Shakespeare’s Twelfth Night was first performed in 1602; since then, actors have been portraying Viola and Orsinio around the world. When Australia’s Queensland Theatre mounted their production of Shakespeare’s classic, they chose to use a revolve that required wireless DMX. “The stunning set design [by Tracy Grant Lord] was on an 11m revolve with a sea of set LX; the show also featured four musicians, three of which are on the revolve for the show. With that being the case, the Ethernet in our slip ring was dedicated to the sound team for the show to ensure that we could get signal back to the FOH console. As such, I knew that we needed a reliable wireless DMX system for lighting that could span multiple universes –three in our case– given the degree of control required,” explains Dan Maddison, Technical Coordinator at the theatre for the past 11 years.
There are several pieces on stage that required wireless control. “The majority of control was required for the Minleon RGB Digital String Lights; with RGB control over each lamp, the parameter count grew very quickly. The custom canopy from Lejin Christmas Lights contained a mix of LED Festoon and bud light controlled via a series of DMX Decoders with wireless data via RC4 products. There were also four hero lamps that we fitted out with RGBW SMD strip. These were controlled via constant voltage LED drivers with wireless data; with each shell being 250mm in diameter these deliver a beautiful effect,” says Maddison.
Wireless control was critical to the production. “We wouldn’t have been able to proceed without wireless connectivity, particularly with no more space available in the custom slip ring I had built. RC4 played an integral role in the show,” remarks Maddison.

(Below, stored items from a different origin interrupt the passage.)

Calculated properties

At the DFT (PBEsol) level, the band of the scissor of SiH2 bonded to two Si (one mode per cell) at the reacting site after the step Si2H6(g) → Si2H5* + H* (at an adatom and the nearest rest atom (bare Si and bare Si)) on clean Si(111)-2×2 with adatoms (1.5 nm² supercell) (remark: not checked against measurements; the product may have lower forms) shows an IR intensity per cell with the field normal to the surface of 0.0 km/mol. At the r²SCAN+rVV10 level, the band of the bend of CH bonded to two C and Hf (mixed with the C-C stretch of CH bonded to two C and Hf; the 3rd highest in wavenumber of 6 such; 2 modes per cell) at the reacting site after the step O-H* + O-Hf(C5H5)(NMe2)2* → (O)2Hf(C5H5)(NMe2)* + HNMe2 (earlier: HfCp(NMe2)3 binds at O-H and loses NMe2 as HNMe2) on amorphous SiO<sub>2</sub> slab bearing 4.1 OH per square nanometer of surface (1.5 nm² supercell) (remark: not checked against measurements; one small patch, and a learned potential made the glass; the product may have lower forms) shows an IR intensity per cell with the field normal to the surface of 3.0 km/mol.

DFT results

LaCuO2 in P63/mmc; r²SCAN; √⟨u²⟩ per Cartesian component for La at 298 K 0.092 Å; √⟨u²⟩ per Cartesian component for Cu at 298 K 0.114 Å; √⟨u²⟩ per Cartesian component for O at 298 K 0.099 Å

Calculated properties

At the r²SCAN+rVV10 level, GeSb₂Se₄ (space group #160) shows a calculated slope of the minimum direct gap vs. ln(V/V0) of 0.05 eV and an inverse volume compressibility of 31.5 GPa.
At the r²SCAN+rVV10 shifted to the HSE06 gap level, OsHBrCl6 (space group P1) shows an index of refraction at 589 nm for light polarized 21° from the c-axis of 1.51, a n(589 nm) at 24° from the b axis of 1.98 and a RI at 589 nm (vibration direction 40° from a) of 2.04.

For the Twelfth Night wireless system, Maddison turned to 6 RC4Magic 900SX DMXio Transceivers, 3 RC4Magic 900SX DMX4dim-500 High Power 4-Channel Wireless Dimmers and a RC4M-900SX DMX2dim 2-channel wireless dimmer. Maddison notes: “The DMX4dims 500s were used to control the musician LED sconce lights on the revolve; the DMX4dim-500s also provided smooth dimming for the Firefly LED bud light that was incorporated into the scenic foliage. The DMX2dim was used off the revolve to control the percussion sconce light.” Lighting Designer Ben Hughes also wanted individual control of the Minleon RGB Digital Festoon. Maddison explains, “We had to configure the controllers to be a DMX to Art-Net bridge to ensure we could plug and play with the RC4 receivers. This allowed 170 lights per universe -510 channels, with 3 channels per lamp. RC4 technology was used from start to finish.”

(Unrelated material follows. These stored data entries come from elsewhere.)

With LAK, we obtain for NiAs-type platinum monobismuthide (space group P63/mmc) a calculated band gap of 0.0 eV. As measured, PtBi (P63/mmc) has a band gap of 0 eV (B8_1, a metal, no gap).
Calculations on a two-dimensional crystal of CdFeBr4 (in the unit cell of MnFeBr4) with DFT (r2SCAN) yield a calculated band gap of 0.0 eV.
With DFT (PBEsol), we obtain for PbRuO4 (space group P-421m) ((100) in-plane biaxial strain of -1%) a calculated band gap of 0.0 eV.
Calculations on Na6SbBi (space group P-6m2) (in the unit cell of Na6AsBi) with HSEsol yield a calculated band gap of 0.7 eV.
Calculations on YInSc2O6 (space group R32) (16 GPa) with mBJ yield a calculated band gap of 4.2 eV.
Calculations on Al4Te2SeS (space group P3m1) ((0001) in-plane biaxial strain of -1.6%) with PBE0@PBE yield a calculated band gap of 2.0 eV.
Calculations on Cs2LiOs2O6 (space group R-3) with DFT (LDA) yield a calculated band gap of 0.0 eV.
With PBEsol0, we obtain for ScYAl2O6 (space group P-3m1) (-3% (0001) biaxial strain, out-of-plane dimension fixed) a calculated band gap of 6.6 eV.
With RPBE+D3, we obtain for sibirskite (CaHBO3) a calculated band gap of 5.2 eV.
Calculations on WMoS3Te (space group P3m1) (-3% biaxial strain in the (0001) plane) with DFT (r2SCAN) yield a calculated band gap of 0.7 eV.
With r²SCAN+D3(BJ), we obtain for Al2TeSe (space group P3m1) a calculated band gap of 1.3 eV.
With DFT (LDA), we obtain for NiSi (space group Pmmn) (-2.25% uniaxial strain along [100], other dimensions held) a calculated band gap of 0.0 eV. In the lab, unstrained NiSi (Pnma) shows a band gap of 0 eV (a metal, no gap).
With PBE0@PBE, we obtain for Sn3MgO4 (space group Amm2) a calculated band gap of 2.2 eV.
With DFT (PBEsol), we obtain for cubic strontium nickel molybdate (+3% shear, axes [001] and [110]) (remark: doubtful) a calculated band gap of 0.6 eV. Experimentally, Sr2NiMoO6 (I4/m) has a band gap of 2.1 eV (nanostructure, optical absorption).
Calculations on a two-dimensional crystal of Bi3SbTe6 (both in-plane lattice constants changed by +1.6%) with HSE06@PBE yield a calculated band gap of 1.1 eV.
Calculations on La2ScAlO6 (space group P4/mmm) with LAK yield a calculated band gap of 3.5 eV.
Compound  Case  Functional  Remark  CBM depth below vacuum [eV]
GeSb2Se2Te2  two-dimensional crystal  HSE06@PBE  doubtful  3.85
ZrPtS4  two-dimensional crystal, +2% in-plane uniaxial strain perpendicular to the shortest lattice vector, other dimensions fixed  PBEsol  -  5.23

The RC4 900 series products were located throughout the revolve. “All LX data on the revolve were run via the three RC4 transceivers. There were two key locations where we were able to hide all of the LX control: The first was the day bed. This piece of furniture had quite a lot of space underneath for concealment of gear, and as such, it became the primary hub for LX requirements. The second was the faux grand piano center stage. The composition for the show called for a keyboard thankfully so we were able to use the space within the grand, since the sound board had been previously gutted).Other smaller control items were concealed within traps in the floor,” explains the Technical Director.
Maddison used RC4’s 900 Series of products, which is ideal for customers in the US, Canada, Brazil, Australia and New Zealand. “From the onset, we were very mindful of congestion in the 2.4GHz spectrum. As such, we made the decision–after consultation with Jim [James D. Smith, President and Chief Product Developer of RC4 Wireless] to add to our 900MHz infrastructure; with the ability to use our unique IDs with the associated Channel Mask we were set to go. Using the new RC4 Commander configuration software we were also able to check all of the configuration settings on all units to ensure they were set accordingly and running the same firmware,” Maddison says.

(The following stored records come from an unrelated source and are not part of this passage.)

Computed values

With RPBE//rev-vdW-DF2, we obtain for the reaction RuCp2* → Ru(cyclo[CCHCHCHCH])(Cp)* + H* on Ru(0001) precovered with 10.1 H per nm² (1.59 nm² cell) (remark: the search may have missed a lower arrangement of the layer) an ETS(covered) − ETS(clean), both relative to the gas phase of 0.16 eV. Calculations on barium-doped Hf0.5Zr0.5O2 in the polar Pca2_1 phase, Ba on 3.12% of cation sites with compensating V_O on 1.56% of O sites ((111) growth plane, 0% biaxial strain, disorder represented by a single quasi-random Zr16Hf15BaO63 supercell) with LDA (remark: not checked against measurements) yield a cell length a of 5.216 Å, a b-axis length of 5.002 Å and a c-axis length of 5.036 Å.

RbSmS2 (0001)/SrCN2 (01-12) stack; r2SCAN+rVV10; work of separation 0.179 J/m²; shortest distance across 3.03 Å; interface dipole -0.309 eV
Mg (0001)/Mo (110) stack; r2SCAN+rVV10; work of separation 2.65 J/m²; shortest distance across 2.72 Å; contact potential -0.848 eV
Hf (0001)/GaP (110) stack; r2SCAN+rVV10 (remark: this method failed a lab check: work of separation); work of separation 2.86 J/m²
Al (100)/Ca2PI (10-14) stack, coincidence cell 4; r2SCAN+rVV10 (remark: this method failed a lab check: work of separation); work of separation 0.791 J/m²
Ta (110)/Cr3C2 (001) stack; r2SCAN+rVV10; work of separation 5.75 J/m²; shortest distance across 2.30 Å; contact potential 0.203 eV
ZnSe (100)/SrO (100) stack; r2SCAN+rVV10; work of separation 0.860 J/m²; shortest distance across 1.94 Å; interface dipole 2.62 eV
P4/mcc NbTe4(100) on P42/mnm CrO2(110); r2SCAN+rVV10; work of separation 0.843 J/m²; shortest distance across 1.99 Å; contact potential -1.23 eV
BiOCl (001)/WSe2 (0001) stack; r2SCAN+rVV10; work of separation 0.268 J/m²; shortest distance across 3.53 Å; interface dipole -0.00723 eV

There were several other pieces that required wireless DMX. Maddison says: “We had a DMX iso splitter on one of the universes that was connected to the RC4 transceiver; we also had a Jands 4Pak D that we use to facilitate 2 channels of MR16s –3 lights per circuit. With the ability to address the 4Pak D, we could then control this from an external control device as you would with any slave device.”
Maddison has been depending on RC4 Wireless products “proudly since 2012. “ For people who are RC4 Wireless curious, Maddison advises, “Give RC4 a go. Their equipment is robust, reliable and has done everything we have ever thrown its way, which is a lot! In terms of service, Jim is only ever an email away in the event of any issues, and response times are always within 12hrs which is exceptional support given the time zone differences.”